A wider content marketing strategy will help you identify which messages are important for your different audiences, whether they are leads, new or existing clients. Just remember, no matter who your email is for, ensure it has a strong call to action (CTA).
5. Choose the right email platform
There are lots of email service providers out there that provide tools to help you get started with your email marketing. Many offer a full suite of features that allow you to design, build, schedule, automate and analyse your emails within one platform.
Some email service providers, such as Mailchimp and Sendinblue, offer free trials or even free versions of their software, so you can check that they provide the tools that you’ll actually use before you commit. You don’t want to end up spending more than you need to.
6. Automate your key messages
An email marketing platform can also help you automate a series of emails for specific segments. These can be created once and set to trigger when a user takes a particular action, such as signing up to your mailing list or requesting a consultation, allowing you to streamline your communications with specific audiences.

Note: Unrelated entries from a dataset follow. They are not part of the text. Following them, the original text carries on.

Relaxed structures from a DFT study of a stack of amorphous Al2O3 on amorphous SiO2

They can include metastable forms and reference structures, such as a clean host or a free molecule. Learned potentials proposed many of the starting structures, and made any amorphous part.

A periodic cell (Al52O148Si35), relaxed in r2SCAN:
235
Lattice="11 0 0 0 11 0 0 0 24.3453" pbc="T T T"
Al 2.387 8.409 0.042
Al 5.351 0.996 0.133
Al 2.498 2.907 0.141
O 2.873 6.338 0.198
Si 7.125 7.414 0.243
O 1.046 1.947 0.367
Si 8.897 5.15 0.409
O 4.193 8.696 0.355
O 4.074 2.159 0.509
Al 5.995 4.813 0.581
O 2.39 10.29 0.598
Al 0.885 0.208 0.757
Al 10.515 2.803 0.844
O 7.647 4.345 1.135
O 9.438 1.53 1.174
O 6.065 6.541 1.174
Al 9.848 7.76 1.229
O 8.088 8.309 1.244
O 9.541 6.036 1.646
Al 3.841 9.997 1.617
O 5.136 0.187 1.739
O 1.862 7.994 1.692
O 2.633 3.702 1.767
Al 2.38 6.311 1.932
O 5.432 4.108 2.075
Al 4.167 2.948 2.181
O 10.914 3.537 2.4
O 0.62 10.854 2.505
Al 8.505 1.264 2.566
O 10.513 8.525 2.603
Al 7.406 9.091 2.828
O 7.493 10.834 2.782
O 1.183 5.534 2.948
Al 5.429 6.774 2.913
O 5.791 8.466 2.942
Al 1.256 9.181 2.879
Al 7.128 4.108 2.997
Al 10.315 5.142 2.991
O 7.082 2.269 3.098
Al 1.512 3.68 3.197
O 3.683 6.432 3.181
O 3.066 9.86 3.185
Al 5.924 0.86 3.261
O 4.415 1.99 3.633
O 8.755 4.379 3.687
Al 0.32 0.867 3.918
O 1.655 1.99 3.892
O 6.365 5.613 3.924
O 9.6 1.353 3.964
O 8.377 8.379 4.086
O 10.163 6.262 4.327
Al 10.191 7.99 4.333
O 2.759 4.066 4.436
O 0.976 8.539 4.517
Al 3.862 10.271 4.692
O 5.545 10.825 4.679
Al 3.025 5.753 4.779
Al 3.155 2.333 4.99
Al 9.127 5.185 5.347
Al 9.409 2.37 5.406
O 10.874 3.317 5.406
O 0.245 10.889 5.451
O 2.992 0.525 5.601
O 3.555 8.79 5.625
O 4.404 5.703 5.817
Al 6.219 5.936 5.757
Al 7.881 8.212 5.8
O 7.999 6.385 6.009
Al 1.865 8.318 5.976
O 8.372 3.642 6.058
O 1.989 6.578 6.129
O 7.97 10.037 6.107
Al 6.498 0.027 6.225
O 6.099 7.726 6.159
O 9.835 8.344 6.181
Al 9.691 10.422 6.438
Al 1.591 0.145 6.585
O 6.55 1.666 6.606
O 9.494 1.231 6.736
O 3.531 2.953 6.685
O 10.294 5.474 6.729
Al 4.723 8.511 6.903
Al 10.988 3.925 7.021
O 6.101 4.593 7.023
Al 7.11 3.164 7.155
Al 4.338 4.546 7.265
O 5.591 9.99 7.258
O 1.679 9.509 7.352
Al 9.811 6.909 7.612
O 1.267 1.451 7.7
O 1.556 4.23 7.679
Al 1.843 5.942 7.855
Al 2.521 2.799 8.248
O 10.119 10.476 8.183
Al 10.506 1.309 8.332
O 3.553 5.88 8.332
O 10.132 3.108 8.371
O 0.459 6.972 8.453
O 8.749 8.118 8.511
O 3.986 8.751 8.532
O 8.711 5.694 8.753
O 7.362 3.292 8.959
O 4.251 3.615 8.974
Al 2.418 9.387 9.016
Al 5.699 9.615 9.001
Al 8.925 9.711 9.223
Al 8.984 4.045 9.341
O 7.314 10.399 9.317
Al 7.734 6.997 9.408
O 6.213 7.923 9.623
O 5.044 0.126 9.714
Al 5.831 3.652 9.831
O 1.922 2.725 9.936
O 2.417 10.861 9.97
Al 3.717 5.336 10.126
O 10.825 1.033 10.176
O 1.752 5.455 10.151
Al 0.674 6.882 10.232
O 1.888 8.213 10.308
O 5.617 5.294 10.392
Al 6.66 0.654 10.51
Al 1.572 1.24 10.817
O 9.508 9.869 10.835
O 8.286 1.233 10.924
O 9.789 4.155 10.888
O 5.906 2.411 11.106
O 7.774 6.748 11.141
O 3.998 6.867 11.125
Al 4.018 10.833 11.11
Si 9.642 0.417 11.204
Al 5.854 6.975 11.226
O 10.314 7.256 11.176
Al 1.506 3.96 11.263
Si 2.926 7.984 11.621
O 3.313 4.155 11.676
O 3.687 9.325 11.876
O 5.806 10.922 11.94
O 3.077 0.983 12.07
Si 9.052 7.079 12.145
O 0.934 2.37 12.193
O 7.59 3.988 12.221
Si 9.173 4.293 12.383
Si 6.431 2.972 12.597
O 0.896 4.964 12.588
O 10.179 0.621 12.716
O 1.989 7.385 12.773
O 6.015 7.775 12.789
O 9.258 5.755 13.046
O 8.587 8.256 13.144
Si 10.777 2.01 13.314
O 5.307 3.882 13.325
Si 3.699 4.034 13.273
O 9.722 3.198 13.406
Si 6.093 0.253 13.499
O 6.854 1.701 13.509
Si 1.632 5.988 13.561
Si 3.237 1.111 13.704
Si 7.089 8.421 13.796
O 3.111 2.697 14.003
O 3.064 5.316 14.037
O 6.901 10.026 14.122
O 4.652 0.505 14.186
O 2.129 0.216 14.452
O 0.67 6.409 14.767
O 0.154 1.753 14.855
O 7.047 7.729 15.258
Si 1.057 0.642 15.593
O 0.232 10.385 16.134
Si 10.977 6.529 16.201
O 9.797 5.441 16.445
O 10.334 8.002 16.428
O 1.83 1.314 16.819
Si 6.865 7.845 16.852
O 5.397 7.287 17.241
Si 10.68 9.35 17.247
O 1.135 6.296 17.293
O 7.081 9.423 17.305
O 8.151 1.194 17.604
O 7.799 6.737 17.573
O 1.709 3.752 17.665
Si 8.843 5.527 17.763
O 3.205 8.33 17.916
O 8.196 4.022 17.966
O 9.439 9.982 18.042
Si 1.869 2.226 18.128
Si 7.957 10.593 18.073
Si 1.859 5.244 18.258
O 3.417 5.693 18.278
Si 4.215 7.116 18.294
O 0.714 9 18.423
Si 8.01 2.525 18.594
O 3.3 2.009 18.858
O 9.756 6.069 18.996
Si 2.201 8.998 18.985
O 0.746 1.724 19.21
O 6.523 2.292 19.234
O 2.626 10.511 19.257
O 7.285 10.77 19.551
O 1.117 5.223 19.71
O 4.714 7.271 19.847
Si 3.33 0.785 19.923
O 9.054 2.423 19.857
O 4.833 0.404 20.23
Si 6.336 0.953 20.153
Si 10.676 5.73 20.286
O 2.324 8.109 20.337
Si 0.798 1.393 20.815
O 9.725 4.696 21.079
Si 3.655 7.521 21.058
O 2.385 1.22 21.193
Si 9.581 3.126 21.235
O 10.969 0.1 21.289
O 0 6.823 21.396
O 0.077 2.604 21.598
O 6.635 1.336 21.664
O 3.363 6.194 21.918
O 4.291 8.63 22.047
O 9.918 8.964 22.13
O 8.567 2.83 22.454
Si 10.108 10.504 22.544
Si 0.017 7.868 22.613
O 8.676 0.218 22.741
Si 7.717 1.507 22.834
O 1.526 8.362 22.916
O 2.485 4.064 23.246
Si 3.423 5.362 23.3
Si 5.05 9.146 23.343
O 5.124 10.718 23.367
O 6.465 8.361 23.5
O 4.955 4.908 23.598
O 8.005 6.23 23.875
O 10.841 10.505 23.968
O 10.501 7.357 24.06
O 6.879 1.728 24.194
O 10.011 4.173 24.221

A periodic cell (Al52O148Si35), relaxed in HSE06:
235
Lattice="11 0 0 0 11 0 0 0 24.3453" pbc="T T T"
Al 5.355 1.004 0.128
Al 2.372 8.417 0.054
Al 2.497 2.907 0.152
O 2.873 6.339 0.215
Si 7.116 7.418 0.267
O 1.04 1.954 0.377
Si 8.882 5.152 0.425
O 4.173 8.717 0.361
O 4.075 2.162 0.513
Al 5.985 4.825 0.599
O 2.358 10.295 0.608
Al 0.855 0.218 0.768
Al 10.509 2.805 0.86
O 9.454 1.52 1.203
O 7.633 4.354 1.153
O 6.055 6.547 1.192
Al 9.841 7.758 1.238
O 8.084 8.305 1.264
O 9.545 6.034 1.649
Al 3.818 10.025 1.61
O 5.131 0.197 1.737
O 1.861 7.998 1.704
O 2.633 3.69 1.778
Al 2.382 6.32 1.946
O 5.427 4.106 2.086
Al 4.166 2.944 2.187
O 10.915 3.543 2.408
O 0.612 10.861 2.518
Al 8.503 1.263 2.582
O 10.515 8.523 2.606
Al 7.406 9.093 2.845
O 7.485 10.836 2.789
Al 5.429 6.774 2.932
Al 1.252 9.189 2.883
Al 7.123 4.109 3.006
Al 10.314 5.142 2.997
O 1.186 5.532 2.951
O 5.803 8.457 2.969
O 7.079 2.269 3.1
Al 1.513 3.685 3.203
O 3.683 6.435 3.194
O 3.064 9.876 3.184
Al 5.92 0.861 3.263
O 4.408 1.987 3.637
O 8.751 4.383 3.691
Al 0.315 0.875 3.93
O 1.646 1.999 3.907
O 6.359 5.606 3.934
O 9.594 1.354 3.98
O 8.388 8.392 4.095
O 10.162 6.263 4.327
Al 10.193 7.991 4.339
O 2.76 4.068 4.44
O 0.974 8.548 4.522
Al 3.859 10.287 4.691
O 5.542 10.836 4.685
Al 3.031 5.752 4.787
Al 3.148 2.337 4.995
Al 9.127 5.187 5.349
Al 9.406 2.377 5.415
O 10.862 3.332 5.408
O 0.243 10.893 5.459
O 2.985 0.533 5.604
O 3.559 8.805 5.623
O 4.406 5.707 5.826
Al 6.219 5.938 5.764
Al 7.889 8.213 5.806
O 7.997 6.387 6.007
Al 1.873 8.327 5.975
O 8.372 3.648 6.064
O 1.997 6.588 6.129
O 7.973 10.039 6.11
Al 6.503 0.03 6.227
O 6.105 7.727 6.166
O 9.833 8.341 6.186
Al 9.689 10.432 6.441
Al 1.588 0.148 6.591
O 6.564 1.666 6.606
O 9.498 1.237 6.738
O 3.524 2.959 6.69
O 10.293 5.482 6.73
Al 4.73 8.524 6.895
Al 10.975 3.929 7.025
O 6.096 4.589 7.018
Al 7.108 3.167 7.156
Al 4.337 4.546 7.27
O 5.599 9.995 7.262
O 1.688 9.513 7.354
Al 9.813 6.912 7.617
O 1.265 1.456 7.701
O 1.544 4.232 7.679
Al 1.839 5.942 7.849
Al 2.513 2.809 8.246
O 10.113 10.484 8.181
Al 10.506 1.315 8.329
O 3.543 5.87 8.333
O 10.125 3.111 8.372
O 0.461 6.963 8.459
O 8.756 8.121 8.514
O 3.995 8.749 8.523
O 8.713 5.702 8.751
O 7.358 3.302 8.955
O 4.255 3.618 8.976
Al 2.43 9.384 9.017
Al 5.704 9.605 9.003
Al 8.927 9.713 9.221
Al 8.977 4.053 9.337
O 7.313 10.386 9.327
Al 7.743 7.002 9.411
O 6.218 7.915 9.621
O 5.05 0.111 9.72
Al 5.831 3.65 9.836
O 1.932 2.722 9.937
O 2.422 10.857 9.969
Al 3.719 5.331 10.122
O 10.829 1.033 10.169
O 1.756 5.449 10.16
Al 0.679 6.875 10.238
O 1.895 8.205 10.302
O 5.616 5.29 10.391
Al 6.661 0.64 10.518
Al 1.575 1.236 10.811
O 9.521 9.869 10.826
O 8.287 1.218 10.914
O 9.764 4.156 10.886
O 5.917 2.407 11.107
O 7.779 6.745 11.139
O 4.003 6.862 11.115
Al 4.017 10.825 11.111
Si 9.647 0.414 11.193
Al 5.857 6.966 11.218
O 10.318 7.25 11.18
Al 1.524 3.954 11.269
Si 2.932 7.974 11.613
O 3.324 4.15 11.679
O 3.688 9.314 11.866
O 5.799 10.921 11.944
O 3.075 0.97 12.071
Si 9.055 7.071 12.144
O 0.938 2.364 12.184
O 7.586 3.979 12.244
Si 9.167 4.287 12.383
Si 6.431 2.959 12.602
O 0.909 4.953 12.592
O 10.183 0.62 12.702
O 1.999 7.37 12.763
O 6.014 7.763 12.779
O 9.26 5.747 13.041
O 8.58 8.241 13.146
Si 10.781 2.005 13.302
O 5.307 3.863 13.331
Si 3.704 4.024 13.275
O 9.731 3.194 13.397
Si 6.088 0.243 13.502
O 6.85 1.687 13.512
Si 1.644 5.98 13.558
Si 3.238 1.102 13.702
Si 7.08 8.408 13.79
O 3.114 2.687 13.996
O 3.072 5.306 14.037
O 6.893 10.012 14.112
O 4.65 0.497 14.189
O 2.132 0.209 14.45
O 0.152 1.739 14.84
O 0.687 6.408 14.763
O 7.02 7.721 15.251
Si 1.061 0.641 15.585
O 0.25 10.386 16.142
Si 10.993 6.53 16.195
O 9.811 5.446 16.436
O 10.36 8.004 16.422
O 1.832 1.335 16.796
Si 6.862 7.839 16.845
Si 10.695 9.349 17.246
O 1.148 6.293 17.284
O 5.401 7.285 17.26
O 7.092 9.415 17.289
O 7.801 6.728 17.548
O 8.155 1.187 17.58
O 1.705 3.756 17.679
Si 8.845 5.523 17.743
O 8.199 4.017 17.93
O 3.212 8.32 17.93
O 9.445 9.98 18.026
Si 1.872 2.228 18.115
Si 7.964 10.589 18.051
Si 1.859 5.248 18.262
O 3.418 5.689 18.287
Si 4.219 7.107 18.308
O 0.723 9 18.427
Si 8.015 2.523 18.562
O 3.304 2.009 18.837
O 9.743 6.063 18.986
Si 2.21 8.997 18.991
O 0.756 1.706 19.19
O 6.532 2.291 19.206
O 2.635 10.512 19.242
O 7.284 10.77 19.522
O 1.108 5.248 19.705
O 9.061 2.433 19.82
Si 3.334 0.79 19.901
O 4.714 7.256 19.861
Si 6.34 0.954 20.122
O 4.837 0.412 20.201
Si 10.663 5.739 20.279
O 2.339 8.124 20.35
Si 0.806 1.395 20.795
O 9.719 4.697 21.064
Si 3.66 7.519 21.07
O 2.391 1.224 21.17
Si 9.584 3.126 21.201
O 10.975 0.115 21.291
O 10.976 6.827 21.396
O 6.638 1.327 21.633
O 0.084 2.617 21.555
O 3.363 6.199 21.936
O 4.303 8.623 22.057
O 9.926 8.976 22.117
O 8.575 2.814 22.417
Si 10.11 10.512 22.536
Si 0.003 7.869 22.615
O 8.674 0.214 22.726
Si 7.716 1.501 22.802
O 1.512 8.346 22.932
O 2.489 4.069 23.264
Si 3.421 5.368 23.318
Si 5.044 9.153 23.355
O 5.111 10.723 23.374
O 6.456 8.373 23.533
O 4.952 4.916 23.614
O 7.986 6.231 23.897
O 10.833 10.518 23.96
O 10.469 7.37 24.057
O 6.88 1.726 24.161
O 9.979 4.16 24.235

Email automation also means you can engage with potential and existing clients in a timely manner, whether that be through an initial introductory email or with a series of Self Assessment communications. Not only will this help you convert more leads, but it can also help you scale your email communication and boost your retention rates.
Measuring the impact of your email marketing
Once your automations are up and running and you’re in the swing of sending out regular email communications, you can begin to analyse how they’re performing. You might want to set some benchmarks based on your average performance and then try to identify patterns amongst your more successful emails to learn what resonates most with your target audience.
This could be related to the kind of content you include in the email, the particular wording you use, the number of CTAs or even just the general design of the email.
Two of the main key performance indicators (KPIs) to look at are:
- Open rate (OR): the percentage rate at which emails are opened, and
- Click-through rate (CTR): the percentage of subscribers who clicked on at least one link in your email
You can also test different variations of subject lines (also known as A/B testing) and trial sending at different times of the day to see if this has an impact on your KPIs.